→ **Description of the task**
What you return should be the lines of the data containing "fixed", each in full.

━━━

Computed properties of CsRbHg2SbP (P-3m1)

This crystal was built from CsRbZn2P2 (P-3m1) by making a 2 + 2 superlattice of P and Sb (0001) planes, then replacing Zn by Hg.

How was it computed?
VASP relaxed the cell in PBEsol, with PBE PAW potentials (P, Rb_sv, Sb, Cs_sv, Hg), a 500 eV cutoff, Gaussian smearing of 0.1 eV. A copy was also relaxed with the machine-learned potential PET-OMat-S and r2SCAN (VASP).

Computing times, on virtual CPUs of a shared Intel Xeon server
Method | k-points | One run
PBEsol (VASP) | 8×8×1 | 4.2 min on 1 CPU
r2SCAN (VASP) | 8×8×1 | 3.4 min on 8 CPUs
PET-OMat-S | n/a | under 1 s on 1 CPU
One run is the wall time to compute the 12-atom cell from scratch, at fixed geometry with those k-points, plus any analysis of its bands, orbitals and charges, which differs between methods.

The formation energy's elemental references include orthorhombic P.

Where are the atoms?
The crystal is trigonal (P-3m1). Its primitive cell in extended XYZ format, in Å:
12
Lattice="4.6445 0 0 -2.3223 4.0223 0 0 0 22.053" pbc="T T T"
Sb 0 2.682 8.133
Sb 2.322 1.341 13.92
P 0 2.682 19.32
P 2.322 1.341 2.733
Hg 0 2.682 2.741
Hg 0 2.682 14.153
Hg 2.322 1.341 7.9
Hg 2.322 1.341 19.312
Rb 0 0 5.237
Rb 0 0 16.817
Cs 0 0 0
Cs 0 0 11.027

What does the calculation predict?
Formation energy (eV/atom): PBEsol gives −0.304, PET-OMat-S gives −0.276, r2SCAN gives −0.381
Volume per atom (Å³): PBEsol gives 34.33, PET-OMat-S gives 36.89, r2SCAN gives 35.46
Bulk modulus (GPa): PBEsol gives 26, PET-OMat-S gives 22
Shear modulus (GPa): PBEsol gives 16, PET-OMat-S gives 13
Debye temperature from elasticity (K): PBEsol gives 161, PET-OMat-S gives 150
Highest TO phonon at Γ (cm⁻¹): PET-OMat-S gives 149

It has no band gap in PBEsol.

What is known of its stability?
At 0 K, local-orbital AM05 in the program SIESTA finds no imaginary vibration at the zone centre.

Computed properties of Sc3RhCo2Ge3 (Amm2)

The starting structure is a calculated one from the Open Quantum Materials Database.

Method
The geometry is from r2SCAN (our DFT code, 500 eV cutoff) under symmetry constraints. Single-point runs followed with the hybrid HSE06 (our DFT code). Values from PBEsol (our DFT code) follow a separate relaxation.

Computing times, on virtual CPUs of a shared AMD EPYC server
Method | k-points | One run
r2SCAN (our DFT code) | 8×6×6 | 1.9 min on 1 CPU
r2SCAN (VASP) | 8×6×6 | not given
PBEsol (our DFT code) | 8×6×6 | 71 s on 1 CPU
r2SCAN+rVV10 (our DFT code) | 8×6×6 | 90 s on 1 CPU
HSE06 (our DFT code) | 8×6×6 | 1.8 min on 8 CPUs
HISS (our DFT code) | 8×6×6 | 1.8 min on 8 CPUs
One run is the wall time to compute the 9-atom cell from scratch, at fixed geometry with those k-points, plus any analysis of its bands, orbitals and charges, which differs between methods.

The properties listed below are for a state with no moment on Co. HSE06 tends to make a metal's bands too wide and its moments too large, so a GGA is often nearer to measurement. The density of states is a broadened average over interpolated bands, and can be 20% or more from the value at the Fermi level itself.

Properties
Formation energy (eV/atom): r2SCAN gives −0.787, PBEsol gives −0.844
Volume per atom (Å³): r2SCAN gives 15.50, PBEsol gives 15.16
Bulk modulus (GPa): PBEsol gives 149
Density of states at E_F (states/eV per atom): r2SCAN gives 0.42, HSE06 gives 0.24, PBEsol gives 0.52
Shear modulus (GPa): PBEsol gives 79
Debye temperature from elasticity (K): PBEsol gives 449

It has no band gap in r2SCAN, and the states at the Fermi level are mainly Co d and Sc d. It has none in HSE06 or HISS either.

Stability
At 0 K, PBEsol finds no imaginary vibration at the zone centre, though the machine-learned potential PET-OMat-S finds it unstable, with imaginary vibration in a supercell of 72 atoms (down to 43i cm⁻¹).

Structure
data_Sc3RhCo2Ge3
_symmetry_space_group_name_H-M 'Amm2'
_symmetry_Int_Tables_number 38
_cell_length_a 3.812
_cell_length_b 11.134
_cell_length_c 6.572
_cell_angle_alpha 90
_cell_angle_beta 90
_cell_angle_gamma 90
loop_
_atom_site_label
_atom_site_fract_x
_atom_site_fract_y
_atom_site_fract_z
Sc1 0 0 0.0001
Sc2 0 0.2081 0.3611
Co1 0.5 0.3816 0.1964
Ge1 0 0 0.5948
Ge2 0.5 0.171 0.0691
Rh1 0.5 0 0.3397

━━━

→ **Reply**
One run is the wall time to compute the 12-atom cell from scratch, at fixed geometry with those k-points, plus any analysis of its bands, orbitals and charges, which differs between methods.
One run is the wall time to compute the 9-atom cell from scratch, at fixed geometry with those k-points, plus any analysis of its bands, orbitals and charges, which differs between methods.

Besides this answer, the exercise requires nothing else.